Start of DOCUMENT SEGMENT
|The Central Oregon Flyline
Online Newsletter of the Central Oregon Flyfishers
Fishing the Crooked River
Meeting Date and Location
Tips & Tricks
Support Our Local Flyshops
Officers and Board Members
It's a whole new year ahead of us and I'm looking forward to it with excitement. Based on the survey we did last year you're going to see some changes in several areas of Club activities and at the meetings.
First, with as far ahead as the scheduling must be planned, there will be some changes in the programs. Dick and Jeanene Stentz have stepped in to chair the Program side of the meeting and, with that, there will be more local information. Lots of you wanted more information on local waters, improving techniques and making better choices in flies. We're hoping to cover that, and a whole lot more.
One of the specials I'm looking forward to is an evening that will present the history of fly fishing and the changes it has seen. This will be coming from our own local "long term" expert Clyde Keller. We'll also be hearing from Skip Morris and his wife Carol and, with a little luck, reports on various local waters and what's working there.
Along with that the Banquet has changed a bit. The survey had mixed feelings, but one in general was that we should have a recognition meeting and do something else for fund raising. Well, that's what is on the schedule. This years Banquet will cost $16 per person and will be aimed at recognizing those that deserve recognition, with a little fund raising. That will be followed in April by and "open to the public" fund raising expo.
The "expo", titled "Fishing Central Oregon Expo", will be aimed at all forms of fishing, fishing reports from ODF&W experts, raffles and auctions, a KK information presentation and several other activities. You'll find more on that as the time approaches.
Now for the thanks. A special thank you for each of you that made it a great year as President. Yes, it is a time consuming job. Yes, it is involved. Yes you made it easier. For all of you that have renewed, thanks, and I'm looking forward to another great year with lots of help. For those of you wondering what you can do to help, let me know and I promise, I won't overload you.
End of DOCUMENT SEGMENT
According to the Central Oregon Flyfishers newsletter, how much will this year's Banquet cost per person?
Start of GIVEN RECORDS
Relaxed structures from a DFT study of Sb on Zr's site in ZrO2 (P42/nmc)

They can include metastable forms and reference structures, such as a clean host or a free molecule. Learned potentials proposed many of the starting structures, and made any amorphous part.

A periodic cell (O40SbZr19, charge +1), relaxed in r2SCAN:
60
Lattice="3.6008 7.2017 -5.2272 3.6008 7.2017 5.2272 7.2017 -3.6008 -5.2272" pbc="T T T"
O 9.94 2.802 -8.084
O 8.08 4.481 -7.566
Zr 6.296 4.501 -6.51
Zr 9.908 4.48 -6.534
O 6.24 2.701 -5.464
O 9.964 2.702 -5.464
O 6.294 6.309 -5.52
O 13.474 9.933 -5.475
O 9.965 6.258 -5.446
O 8.069 0.92 -4.987
O 4.445 4.514 -4.978
O 8.133 4.48 -4.987
O 8.118 8.079 -4.907
O 11.747 8.094 -4.943
Zr 8.141 -0.863 -3.911
Zr 8.104 2.7 -3.891
Zr 4.502 2.754 -3.894
Zr 4.518 6.302 -3.929
Zr 8.066 6.263 -3.911
Zr 11.658 6.327 -3.872
Zr 8.089 9.904 -3.929
Zr 11.704 9.902 -3.914
O 6.295 6.037 -2.964
O 6.311 10.166 -2.963
O 2.686 2.646 -2.908
O 9.908 2.628 -2.872
O 6.298 2.773 -2.872
O 9.867 9.802 -2.855
O 6.354 -1.033 -2.837
O 9.853 6.437 -2.836
O 4.447 4.446 -2.354
O 8.16 11.759 -2.354
O 4.559 0.874 -2.311
O 8.038 0.939 -2.347
O 8.17 4.465 -2.347
O 4.739 8.098 -2.256
O 7.869 8.105 -2.254
O 11.73 8.125 -2.339
Zr 2.702 0.9 -1.352
Zr 6.31 4.451 -1.365
Zr 6.298 11.755 -1.365
Zr 2.711 4.503 -1.281
Zr 9.905 8.125 -1.308
Zr 6.311 0.871 -1.231
Zr 9.898 4.532 -1.232
Sb 6.302 8.101 -1.047
O 2.709 2.693 -0.293
O 6.295 6.3 -0.343
O 6.302 9.904 -0.342
O 6.333 2.672 -0.248
O 9.84 6.347 -0.218
O 4.554 4.487 0.248
O 0.883 0.924 0.318
O 8.056 4.51 0.284
O 4.641 8.099 0.316
O 7.955 8.104 0.319
Zr 4.503 6.248 1.333
Zr 8.15 6.275 1.357
O 6.318 6.355 2.318
O 4.446 8.128 2.913

A periodic cell (O40SbZr19, charge -1), relaxed in r2SCAN:
60
Lattice="3.6008 7.2017 -5.2272 3.6008 7.2017 5.2272 7.2017 -3.6008 -5.2272" pbc="T T T"
O 9.881 2.617 -8.111
O 8.14 4.542 -7.574
Zr 6.324 4.522 -6.512
Zr 9.904 4.516 -6.502
O 6.358 2.701 -5.509
O 9.866 2.713 -5.505
O 6.349 6.33 -5.485
O 9.846 6.326 -5.514
O 13.545 9.87 -5.487
O 8.103 8.135 -4.993
O 8.114 0.9 -4.939
O 4.619 4.512 -4.934
O 8.091 4.512 -4.945
O 11.602 8.127 -4.944
Zr 8.097 -0.92 -3.93
Zr 4.475 2.712 -3.91
Zr 8.093 2.706 -3.918
Zr 4.478 6.311 -3.921
Zr 8.116 6.332 -3.932
Zr 11.72 6.327 -3.91
Zr 8.118 9.91 -3.922
Zr 11.699 9.914 -3.916
O 6.303 -0.79 -2.896
O 6.294 2.702 -2.888
O 9.904 2.725 -2.887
End of GIVEN RECORDS
WRITTEN SOLUTION> It will cost $16 per person.